Arafat, then US president Bill Clinton and Israeli prime minister Ehud Barak attended a conference in 2000 at Camp David to tackle these issues.

But the talks collapsed and Arafat, who was reportedly under pressure to concede sovereignty over Jerusalem, was held responsible by Clinton and Barak.

Palestinians responded angrily to the stalemate in the peace process which brought to a complete stop their efforts to achieve statehood.

Their frustration culminated in September 2000 in a full-scale uprising, sparked by a visit by current Israeli Prime Minister Ariel Sharon – then opposition leader – to their holiest shrine in Jerusalem.

Sidelined

Arafat’s relationship with the US has deteriorated since the outbreak of the al-Aqsa intifada in 2000.

President George Bush accused Arafat of deliberately using violence to halt the peace process and refused to meet with him, while meeting with Sharon repeatedly, referring to him as a “man of peace”.

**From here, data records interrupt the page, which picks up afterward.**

Output of a DFT surrogate for materials that may not exist (not simulated directly).

[an ML model of a learned potential] a-Al2O3–MgO (34.2 mol% Al2O3, 65.8 mol% MgO): dens. = 2.88 g/cm3
[an ML model of a learned potential] a-Ga24Se76 (at.%): dens. = 4.40 g/cm3
[an ML model of a learned potential] amorphous Y53Al30Te17 oxide: dens. = 4.60 g/cm3
[an ML model of a learned potential] amorphous As70Y21Ta9 oxide: dens. = 4.31 g/cm3
[an ML model of a learned potential] a-Ga13As29Te27Se31 (at.%): dens. = 4.87 g/cm3
[an ML model of a learned potential] a-Ge23Si4Sb9Te49S15 (at.%): dens. = 4.86 g/cm3
[an ML model of a learned potential] amorphous Ge38Te48S14: dens. = 4.88 g/cm3
[an ML model of a learned potential] a-Sb34Se66 (at.%): dens. = 5.18 g/cm3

Israel, too, declared Arafat “irrelevant” to the peace process and placed him under virtual house arrest at his West Bank headquarters in Ram Allah in March 2002.

Arafat’s compound was frequently bombed and his office was targeted by Israeli tanks on several occasions.

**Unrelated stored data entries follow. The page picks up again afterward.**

Neural-network predictions for materials that may not exist

Calculations on the (110) surface of SrSe in Fm-3m (from the bulk band edges) with ML-r2SCAN+rVV10 yield a valence band maximum below the vacuum level of 4.85 eV.
Calculations on silicon lanthanum oxynitride glass (Si0.54La0.46O1.64N0.086) with ML-HSE06 (remark: a learned potential made the glass) yield a predicted gap with tail states of 5.18 eV.
With ML-r²SCAN, we obtain for Au5Pd6Mg in Cmmm, #65 a Drude plasma frequency of 5.34 eV.
With ML-PBE0, we obtain for Hf3Mg2O8 in C2/m, #12 (remark: without LO-TO splitting) a maximum zone-center phonon frequency (no LO-TO splitting) of 697 cm⁻¹.
With ML-r2SCAN+rVV10, we obtain for amorphous Sn71Zr21Ga8 oxide (remark: a learned potential made the glass) a ΔEf of -2.15 eV/atom.
With ML-r2SCAN+rVV10, we obtain for P3121 IrGe4(0001) on Pnma TiSi(001) (remark: this method failed a lab check) a work of separation per unit area of 2.60 J/m^2.
Calculations on amorphous La76Hf24 oxide with ML-r2SCAN with HSE06's shift (remark: a learned potential made the glass; this method failed a lab check) yield a predicted optical band gap (Tauc) of 5.13 eV.
Calculations on In0.875Ga0.125As/GaAs0.1875Sb0.8125 on AlP(001) with ML-HSE06 with spin–orbit coupling (remark: this method failed a lab check) yield a ΔEv (first layer relative to the second layer) of -0.68 eV.
Calculations on the TaP (101)/BaGeO3 (001) interface with ML-r2SCAN+rVV10 with HSE06 band edges (remark: this method failed a lab check) yield an electron Schottky barrier of 0.58 eV.
Calculations on S0.65As0.21In0.14 glass with ML-r2SCAN+rVV10 (remark: a learned potential made the glass) yield a Young modulus of 21.2 GPa.
Calculations on S0.43Si0.26Sb0.17Ga0.14 glass with an ML model of a learned potential yield a mass density of 3.23 g/cm3.
Calculations on the AlSb/In0.5625Al0.4375As interface on a (001) In0.1875Ga0.8125Sb substrate with ML-HSE06 with spin–orbit coupling (remark: this method failed a lab check) yield a ΔEc (second layer relative to the first layer) of -0.95 eV.
With ML-r²SCAN, we obtain for Zn3Sr in P-43m, #215 a bulk modulus of 47.5 GPa.
With ML-r2SCAN with HSE06's shift, we obtain for Si0.84B0.11Sr0.05O1.9 glass (remark: a learned potential made the glass; this method failed a lab check) a predicted optical band gap (Tauc) of 7.46 eV.
With ML-HSE06, we obtain for the (1-10) facet of WZn3Mg5Si3O17 in P1, #1 (from the bulk band edges) a valence band maximum below the vacuum level of 8.19 eV.
Calculations on the (10-1) surface of Ti3NbCo in C2/m with ML-r²SCAN yield an electron work function of 3.68 eV.
Calculations on a FePt/O-terminated diamond (110) Schottky junction with ML-r2SCAN with HSE06 band edges (remark: this method failed a lab check) yield an electron Schottky barrier of 3.53 eV.
Calculations on FeCo (110)/YVO4 (100) with ML-r2SCAN+rVV10 (remark: this method failed a lab check) yield a work of separation per unit area of 1.19 J/m^2.
With ML-r2SCAN+rVV10 with HSE06 band edges, we obtain for the ML InSe/Re (10-10) interface (remark: this method failed a lab check) an electron Schottky barrier of 1.05 eV.
With ML-r2SCAN+rVV10, we obtain for B12H8F2N2 in P21/c, #14 an electron band mass of 3.2 m₀.
Calculations on CdBa3 in P42/n, #86 with ML-PBEsol yield a shear modulus of 6.1 GPa.
With ML-r²SCAN, we obtain for the (321) facet of CuFe2O4 in P4/ncc, #130 a valence band maximum below the vacuum level of 5.42 eV.
With ML-HSE06, we obtain for the (01-12) facet of WTl6O6 in R-3, #148 (from the bulk band edges) a valence band maximum below the vacuum level of 4.96 eV.
With ML-HSE06, we obtain for MoMgO4 in P21/c, #14 a predicted band gap of 5.34 eV.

Since his confinement, Israel has pondered three options, to capture, deport or kill the Palestinian leader, now 75.

Still popular

Arafat, however, continues to be instrumental in the political set-up of the PA.

US and Israeli attempts to marginalise him by demanding the reform of the Palestinian political structure received little support from most Palestinians.

While his ratings dwindled significantly in his early years as PA president, Arafat once again became popular among ordinary Palestinians, who see him as a resilient fighter refusing to yield.

This perception has renewed the ageing leader’s role as a symbol even to those who strongly disagree with his political policies and approach.